2018 was a wreck of a year for me, and I’ll be glad to see the backside of it. As always music was the silver lining, and I’ve put together a playlist of the best everything 2018 had to offer us.
1. Astpai – “Feel Your Pain” – True Capacity (Jump Start Records)
“I try to remember the words to each positive song that I ever heard / I think and begin with Samson and Finn, but I end up with Oberst and Quinn”
Astpai’s True Capacity easily takes the cake as my favorite record of 2018. When I started thinking about this playlist, “Feel Your Pain” was the first track to come to mind. Singer/guitarist Zock’s lyricism and ability to turn particularly emotive phrases makes for particularly captivating music and “Feel Your Pain” showcases that talent.
I wasn’t sure the four-piece could live up to their 2015 record Burden Calls, a seminal record for me personally, but True Capacity topped it easily. Their raw, bittersweet lyrics were everything I needed to survive a tumultuous 2018.
Capture The Flag follows up War on Women’s breakout self-titled 2015 record, building on it with driving rhythm, thrashy guitar, and vocalist Shawna Potter’s signature powerhouse voice. “Silence is The Gift” showcases the band’s complete range. It simmers from a muted bass-and-guitar opening to a full-on crash-filled rager complete with winding, nearly creepy guitar riffs. Also, it’s wildly fun and exhilarating to sing along to.
The full-length is a great response to their debut, and to the male-dominated narrative in our shows, festivals and stupid year-end playlists.
I’ve got a big ole soft spot for The Penske File’s harmony and take on infusing folk with punk. Rather than slow everything down, The Penske File isn’t afraid to keep up the pace while writing unassuming, storytelling music. Salvation follows their 2015 full-length Burn Into The Earth with a rather understated reception, but I’m betting lots of folks are going to kick themselves for not discovering this three-piece earlier.
While “American Basements” is probably a bit on the cheesy side of the album, it successfully stirs up the feeling those little basement shows give you: Part secret club, part frat party for the uncool kids, and part family reunion. Just about every eastern Canadian band you know cut their touring teeth playing basement and small club shows along the snowy I-94, I-69, and I-696 triangle. Every Canadian band ends up as honorary Michiganders, and The Penske File is no exception. Here’s to hoping 2019 brings me more basement shows, preferably featuring The Penske File!
4. Dead To Me – “Fear is The New Bliss” – Fear is The New Bliss (Self Released Single)
“Wake me up, when their eyes open to the real problems / Sober enough to finally solve them”
If there ever was a dance track on this playlist, “Fear is the New Bliss” would be it. DTM’s ability to weave desperate, dark lyrics with upbeat guitar riffs and sing-song melody is uncanny. Normally I’d chastise a band for slow dripping new music out to us the way Dead To Me has over the last few years, but this track is such a banger that I can give it a pass. If this is what the bar for their fabled upcoming full-length is (rumors say 2019!) then sign me up.
★ ★ ★ ★ ★ ★ ★
**Exercise directions:**
Using the passage on the 2018 music playlist, decide whether each of these statements agrees with it. Reply yes or no for each, and quote the deciding words exactly.
(a) The writer's favorite record of 2018 is True Capacity.
(b) "Silence is The Gift" opens at full volume.
(c) The Penske File slows its music down.

**Input data:**
★ ★ ★ ★ ★ ★ ★
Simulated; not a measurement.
{"material": "Fm-3m LaTe(100) on C2/c CaAl₄O₇(100)", "family": "metals on semiconductors and insulators", "design": {"substrate": "CaAl4O7", "film": "LaTe", "fit": 1}, "method": "One abrupt interface between two stoichiometric slabs in vacuum, at 0 K, with the film strained to the substrate. Indices are on the axes of each space group's standard setting. Each crystal was relaxed beforehand in r²SCAN+rVV10 in VASP. The learned potential PET-MAD ranked its faces and endings, and with D3 chose the arrangement, and but for magnetic metals and some other magnets set the film's thinning and inner displacements and each slab's far face, which DFT holds as they are. r²SCAN+rVV10 in our DFT code (PAW, 480 eV, dipole correction) relaxed up to 6 Å on each side of the interface, and the same atoms of each slab alone, for up to three pairs of endings. The values are those of the pair with the highest work of separation less the cost of its two cuts, which is the potential's less what the bare slabs gain in DFT. Band edges are those of the unstrained bulk crystals in HSE06, plus any spin–orbit shift from r²SCAN in VASP, lined up by the atoms' potentials in each slab's middle, and followed to the interface along any field there.", "check_against_measurements": {"summary": "The barriers were compared with published measurements on 249 pairs, whatever face was measured and with a pair's two barriers related by its measured gap, and were 0.45 eV off for electrons and 0.53 for holes (root mean square), with the largest misses on wide gaps. Their differences between two substrates under one metal beat predicting none, though for electrons only narrowly without the gaps of over 5 eV, but those between two metals on one substrate didn't: they were 0.44 eV off against 0.38, though 70% of those measured at 0.2 eV or more had the right sign. The works were compared with those of 62 pairs, mostly from liquid drops on ceramics or glass and then raised by 28% (the median by which the solid metals' calculated surface energies exceed their liquids' measured surface tensions), and were 0.76 J/m² too high on average, most of all on nitrides, SiC and diamond, and their differences were worse than predicting none (1.04 against 0.54 J/m²). The dipole is unchecked. Where two metals' barriers were calculated to differ by 0.65 eV or more, the measured difference was typically a third of that, so a ranking of metals is the calculation's, and may not hold in real contacts. The 25 electron barriers that were calculated at 0.6 eV or less, with 1.5 eV or more for holes, were 0.5 eV too low on average.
★ ★ ★ ★ ★ ★ ★
**Result of the task:**
(a) Yes: "Astpai’s True Capacity easily takes the cake as my favorite record of 2018."
(b) No: "It simmers from a muted bass-and-guitar opening to a full-on crash-filled rager"
(c) No: "Rather than slow everything down, The Penske File isn’t afraid to keep up the pace"